The situation started when Mayor Naheed Nenshi said he was made aware of a Facebook post Farkas made Monday afternoon suggesting council was due for a 2.3 per cent pay increase. Farkas told council he was citing an email sent on Nov. 21 from the human resources leader of compensation.
“Council is due for an estimated 2.3 per cent pay increase in 2019,” the post read. It was accompanied by photos of papers showing two vote tallies.
“I proposed a five per cent reduction, which failed because no council member seconded it. The pay freeze was also rejected.”
The post came after councillors had a lengthy debate about the salary change where new numbers were presented showing that instead of an increase, councillors would be seeing a decrease of 0.2 per cent. A councillor’s pay is based on the average Alberta weekly earnings.
Farkas announced a motion last month to have the councillors’ salaries frozen after a report showed a bleak future for Alberta fiscally.
Councillor Ward Sutherland had also put forward a similar notice of motion — which was the one debated on Monday — that also proposed a wage freeze.
Because councillors will see a pay decrease this year, they voted to reject the freeze as well as Farkas’ motion to cut wages by five per cent.

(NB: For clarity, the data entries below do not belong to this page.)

Experiment gives bulk As2O3 (monoclinic, P21/c) a band gap of 4.0 eV. Within HSE06+D3, a sheet of As2O3 [P21] (2 layers) is found to have a calculated band gap of 4.90 eV.
Measurements on MnSe (F-43m) find a band gap of 3.4 eV (film). Within HSE06, zinc-blende MnSe [F-43m] is found to have a calculated band gap of 1.61 eV.
The (11-20) surface plane of trigonal PtSbSe [P3m1, trigonal] (15.5 Å thin film) was studied in HSE06, where its calculated band gap equals 0.00 eV.
The (100) surface plane of tetragonal intermetallic TiAg₄ [I4/m, tetragonal] (9.6 Å thin film) was studied in PBEsol, where its calculated band gap equals 0.00 eV.
Within PBEsol, the (110) surface plane of tetragonal intermetallic VRh₄Pt₄ [I4/mmm, tetragonal] (11.5 Å thin film) is found to have a calculated band gap of 0.00 eV.
The (010) surface of LaRuSi2 [P21/m] (6.1 Å film) was studied in PBEsol, where its calculated band gap equals 0.00 eV.
Within TASK, a two-dimensional structure of monoclinic silver gold chloride (AgAuCl₄) [C2/c, monoclinic] (layer count 2) is found to have a calculated band gap of 1.23 eV.
Within rev-vdW-DF2, monoclinic GaGeTe [C2/m, monoclinic] is found to have a calculated band gap of 0.00 eV.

DFT results

HSE06 on r²SCAN geometries gives an In atom (bonded to 5 O at 2.03 to 2.50 Å) in reduced-density amorphous InGaZnO4 (ρ = 5.53 g cm⁻³) (defect-free, melt-quenched sample 6) (remark: such values missed their lab check, which had only other elements; a learned potential made the glass) a ¹¹⁵In C_Q of 324 MHz.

First-principles data

## Cu5Cr2O10 [P-1]
r²SCAN+U results
heat of formation: -1.16 eV/atom

## Y3Al4 [Cmcm]
r2SCAN results
heat of formation: -0.47 eV/atom

## CoNi2Rh [Pmm2]
r2SCAN results
heat of formation: 0.02 eV/atom

## Na2V3Br8 [R-3m]
r²SCAN+U+rVV10 results
heat of formation: -1.36 eV/atom

## CaMg4Ga2 [P4_2/mnm]
r2SCAN results
heat of formation: -0.24 eV/atom

## KLi2UCl6 [C2/c]
r²SCAN+U results
heat of formation: -2.14 eV/atom

## RbPb2YCl8 [P2/m]
r²SCAN+rVV10 results
heat of formation: -1.97 eV/atom

## V4Co5 [I4/mmm]
r2SCAN results
heat of formation: -0.02 eV/atom

## MnCu6Au5 [Immm]
r2SCAN results
heat of formation: -0.08 eV/atom

## Mg4SiTe6 [Cc]
r²SCAN+rVV10 results
heat of formation: -0.75 eV/atom

## Sc3AuGa2 [P4/mmm]
r2SCAN results
heat of formation: -0.71 eV/atom

## YbInI4 [P2/m]
r²SCAN+rVV10 results
heat of formation: -1.15 eV/atom

## Sc3ZrCo [C2/m]
r2SCAN results
heat of formation: -0.08 eV/atom

## BaEuSn [Pnma]
r2SCAN results
heat of formation: -0.78 eV/atom

## Zn2PdF8 [C2/m]
r2SCAN results
heat of formation: -2.03 eV/atom

## TaPtSi [P-62m]
r2SCAN results
heat of formation: -0.70 eV/atom

## NbV2Sb [P4_2/mmc]
r2SCAN results
heat of formation: -0.23 eV/atom

## Mg2Pd9Sn [I4mm]
r2SCAN results
heat of formation: -0.47 eV/atom

## CoV3O8 [P1]
r²SCAN+U results
heat of formation: -2.14 eV/atom

## La2CdIn5 [I4/mmm]
r2SCAN results
heat of formation: -0.55 eV/atom

## CaCuMnTe3 [P2_1/m]
r²SCAN+rVV10 results
heat of formation: -0.78 eV/atom

## ReB2-type WB2
r2SCAN results
heat of formation: -0.37 eV/atom

## Mg5Rh2 [R-3m]
r2SCAN results
heat of formation: -0.38 eV/atom

## La8Ir3PtAu4 [R-3m]
r2SCAN results
heat of formation: -0.91 eV/atom

## AgAu2Zn [P4/mmm]
r2SCAN results
heat of formation: -0.16 eV/atom

## Mn8Co [I4/mmm]
r2SCAN results
heat of formation: -0.04 eV/atom

## HfGaSn [Cmcm]
r2SCAN results
heat of formation: -0.34 eV/atom

## YRh2Bi2 [Pmmn]
r2SCAN results
heat of formation: -0.52 eV/atom

## Rh2NbGa [I4/mmm]
r2SCAN results
heat of formation: -0.69 eV/atom

## Sr6PuO8 [Fm-3m]
r²SCAN+U results
heat of formation: -3.14 eV/atom

## Mg9InGa2 [P4/mmm]
r2SCAN results
heat of formation: -0.09 eV/atom

## AgInZrTe3 [P2_1/m]
r²SCAN+rVV10 results
heat of formation: -0.61 eV/atom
When orthorhombic zinc silicon nitride is calculated with WC, the mean electron effective mass is 0.33 electron masses.

When Ca3SrPo4 in Pm-3m (+1.5% (110) biaxial strain) is calculated with DFT-r2SCAN, the mean electron effective mass is 0.37 electron masses.

We ran r2SCAN+rVV10 on BaSr3O4 in Cmmm (remark: doubtful) and found that its mean electron effective mass is 0.52 electron masses.

We ran optPBE-vdW on potassium mercury selenide (K2HgSe2) in C2/m and found that its mean electron effective mass is 0.36 electron masses.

{"formula": "WCo2Al", "sg": "Fm-3m", "case": "no spin", "xc": "PBEsol", "lattice parameter along the a axis [angstrom]": 5.815, "ρ [g/cc]": 11.10, "average distance from each atom to its closest neighbor [angstrom]": 2.518}
{"formula": "InCuNiSn", "sg": "Pmm2", "case": "at the lattice parameters of AgCuNiSn", "xc": "PBEsol", "average distance from each atom to its closest neighbor [angstrom]": 2.591, "mean bond length between the In site and its 12 nearest neighbours [angstrom]": 2.777}
{"formula": "TiN (titanium mononitride)", "case": "[110] axis strained by +1%, remaining dimensions unchanged", "xc": "PBE", "DOS within ~0.2 eV of E_F [states/eV per atom]": 0.435, "average Fermi velocity [10⁵ m/s]": 6.868, "ΔE vs. the undeformed cell [meV/atom]": 1.346, "applied uniaxial stress (σ > 0 for tension) [GPa]": 5.023}
{"formula": "MgO (magnesia)", "case": "sheet", "xc": "PBE", "electron affinity χ [eV]": 2.0}
{"formula": "cubic LAO", "case": "-3% [110] uniaxial strain", "xc": "PBE+D3(BJ)", "remark": "doubtful", "m_h* (harmonic average over directions) [m_e]": 0.862}
{"formula": "CsKO", "sg": "F-43m", "xc": "PBE+D3(BJ)", "lowest Γ-point phonon frequency excluding acoustic modes (imaginary reported as negative) [cm⁻¹]": 129.1}
{"formula": "Sn2GeSiO8", "sg": "I-4", "xc": "MACE-MPA-0 (machine-learned potential)", "modulus of rigidity (Hill average) [GPa]": 48.81, "Hill Young's modulus E_H [GPa]": 134.9, "C11 [GPa]": 358.8, "C12 [GPa]": 202.7, "C13 [GPa]": 131.9, "C33 [GPa]": 196.8}
{"formula": "Na4SnO4 (sodium orthostannate)", "sg": "P-1", "xc": "PBE+D3(BJ)", "conduction-band effective mass [m_e]": 0.38}
{"formula": "ZrW2Mo", "sg": "P2/m", "xc": "PBE", "ΔE_f [eV/atom]": 0.1}
{"formula": "MnCoSn2", "sg": "Fm-3m", "case": "-2.4% (111) biaxial strain, out-of-plane dimension fixed", "xc": "LAK", "remark": "not the ground state", "calculated band-gap energy [eV]": 0.0}
{"formula": "Ga2NAs", "sg": "P3m1", "xc": "PBEsol", "mean atomic volume [Å³/atom]": 17}
{"formula": "Ni2Cu3", "sg": "C2/m", "case": "-3% [100] uniaxial strain", "xc": "MACE-MPA-0 (machine-learned potential)", "ΔE vs. the undeformed cell [meV/atom]": 7.746, "applied uniaxial stress (σ > 0 for tension) [GPa]": -7.316}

DFT results

We ran r²SCAN on Sc₈Zr₄ReCo₂InSi₂ (Immm) and found that its formation energy is -0.40 eV per atom.
When a (102)-oriented ordered MgSn₀.₅Si₀.₅P₂ surface (I4̄) is calculated with r²SCAN, the surface energy is 0.87 J/m².
We ran r²SCAN on Ni₃Zn₁₈Si₁₉P₄₀ (P1) and found that its magnetic moment is 0.00 μB per atom.
We ran r²SCAN on YCo₄Al (Cccm) and found that its formation energy is -0.21 eV per atom.
We ran r²SCAN on Sc₃In₂N₂ (R3̄m) and found that its volume is 16.4 Å³ per atom.
When Na₂TiN₂ (C2/c) is calculated with r²SCAN, the volume is 14.6 Å³ per atom.
When NaCl-type LaO is calculated with r²SCAN, the elongation of the equilibrium shape is 1, the flatness of the equilibrium shape is 1, the share of the equilibrium shape on its main form of face is 63 %, the mean surface energy of the equilibrium shape is 0.92 J/m², the formation energy of a 5 nm particle is -2.926 eV per atom and the sphericity of the equilibrium shape is 0.90.
We ran r²SCAN+rVV10 on CsBa₂₀O₂₀ (Fmmm) and found that its bulk modulus is 24 GPa.
When Li₂ZnGeS₄ (Pmn2₁) is calculated with r²SCAN, without spin-orbit coupling, over all directions, the electron effective mass is 0.46 electron masses.
When Ga₂GeS (I4̄2d) is calculated with r²SCAN, the formation energy is -0.38 eV per atom.
We ran HSEsol on TlAg₃Zn₈Al₄Te₁₆ (P4̄m2) and found that its magnetic moment is 0.00 μB per atom.
When PbTcO₃ (C2/c) is calculated with HSE06, the calculated least direct gap is 2.47 eV.
We ran r²SCAN+U on MnFe₂Sb₂(PO₄)₆ (R3̄) and found that its bulk modulus is 73 GPa.
We ran r²SCAN on YNi₃Ge₃ (P4/nmm) and found that its magnetic moment is 0.00 μB per atom.
We ran r²SCAN on Ni7Zn6Ge2 (R-3m) and found that its bulk modulus is 155 GPa.
When V₃O₇ (C2/c) is calculated with r²SCAN+rVV10, the formation energy is -2.54 eV per atom.
When LaMoN₃ (Pna2₁) is calculated with r²SCAN, the magnetic moment is 0.00 μB per atom.
When CdBeS₂ (I4̄2d) is calculated with r²SCAN, the density is 4.04 g/cm³, the energy above competing phases is 36 meV/atom and the cohesive energy is 3.67 eV/atom.
When PtGe2O6 (Pbcn) is calculated with HSE06, the calculated least direct gap is 3.69 eV and the calculated band gap with spin-orbit coupling is 3.62 eV.
We ran r²SCAN on ScCoSi (Pnma) and found that its formation energy is -0.79 eV per atom.
We ran r²SCAN+rVV10 on ScGe₂VSe₆ (F222) and found that its magnetic moment is 0.00 μB per atom.
When a Ga_Ge center in α-quartz GeO₂ is calculated with r²SCAN, against HSE06's band edges, the Ga's acceptor level above the valence-band top is 2.24 eV and the defect's deepest level, from the nearer band edge is 2.24 eV.
We ran r²SCAN on the (10-1) surface of V2S3 (P21/m) and found that its adsorption energy of whole CH4 in r2SCAN is -0.08 eV.
When the (001) surface of Mo2N (I41/amd) is calculated with the study of adsorption in HSE06 (starting from r²SCAN's structures), the adsorption energy of H by HSE06 is -0.35 eV.
When BaSiS3 (Pnma) is calculated with r²SCAN, the formation energy is -1.51 eV per atom.
When NaGeO(OH)₃ (R3̄) is calculated with HSE06, the calculated band gap is 5.87 eV.
When Al (Fm3̄m) is calculated with r²SCAN, the formation energy is 0.00 eV per atom.
When GaVO₄ (P3₁21) is calculated with G0W0@r²SCAN (with r²SCAN's spin-orbit coupling added), the calculated least direct gap by G0W0 with spin-orbit coupling is 6.04 eV and the calculated excess of the least direct gap over the band gap by G0W0 with spin-orbit coupling is 0.00 eV.
When CaYHf8C3N7 (R3m) is calculated with r²SCAN, the density is 11.35 g/cm³, the energy above competing phases is 5 meV/atom, the cohesive energy is 7.41 eV/atom and the states at Fermi level is 0.19 per eV per atom.
When Mg₃VS₄ (Cmmm) (start: r²SCAN) is calculated with DFT (r²SCAN), the band gap of the r2SCAN run from which G0W0 starts is 1.85 eV.
We ran HSE06 on Gd₄Si₃O₁₂ (I4̄3d) and found that its formation energy is -3.30 eV per atom.
When PtAl₇F₂₄ (C2/m) is calculated with r²SCAN0, the calculated band gap is 4.33 eV.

“My sense is that what we have here is, in this Facebook post, is not just spin — it is, in fact, untrue,” Nenshi said.
“As such, I think that we have a… violation of the code of conduct here… If I detect a code of conduct violation, I’m duty-bound to report that to the integrity commissioner and ask for a ruling.”
Nenshi went on to say that as the chair, he had the ability to “enforce rules and make rulings” and if Farkas wasn’t compliant, he could accept a motion to have him removed from the meeting for either the remainder of the meeting or until Farkas made an apology acceptable to the entire meeting. He then gave Farkas two opportunities to retract his statement and apologize.
“Frankly, to rely on the old information when you know, as it says in the code of conduct as any reasonable Calgarian would, that there is newer information is dishonest and irresponsible,” Nenshi said. “So I’ll ask for that retraction without the if, and with an apology.”
Farkas, however, said the numbers released Monday were conjecture and without the finalized numbers, he was standing by his statement.
Nenshi said that wasn’t true or good enough and accepted a motion from Councillor Dianne Colley-Urquhart, which was seconded by Councillor Evan Woolley, to have him kicked out.
Once the motion had passed 14-1, Nenshi moved the meeting back behind closed doors and Farkas didn’t join.
In a series of tweets, Farkas called the situation an over-reaction and said the public had a right to know the voting record. He said he was “standing by the official numbers I was given by human resources and I’m happy to post the updated information when we get it.”
He said council heard they won’t have the exact number of the salary change until Dec. 20 and said he’d asked to delay the vote on the salary changes.
Farkas will be welcomed back in the next council meeting regardless of if he makes an apology, Nenshi said.
The current base salary for Calgary councillors is $113,400, according to Sutherland’s notice of motion.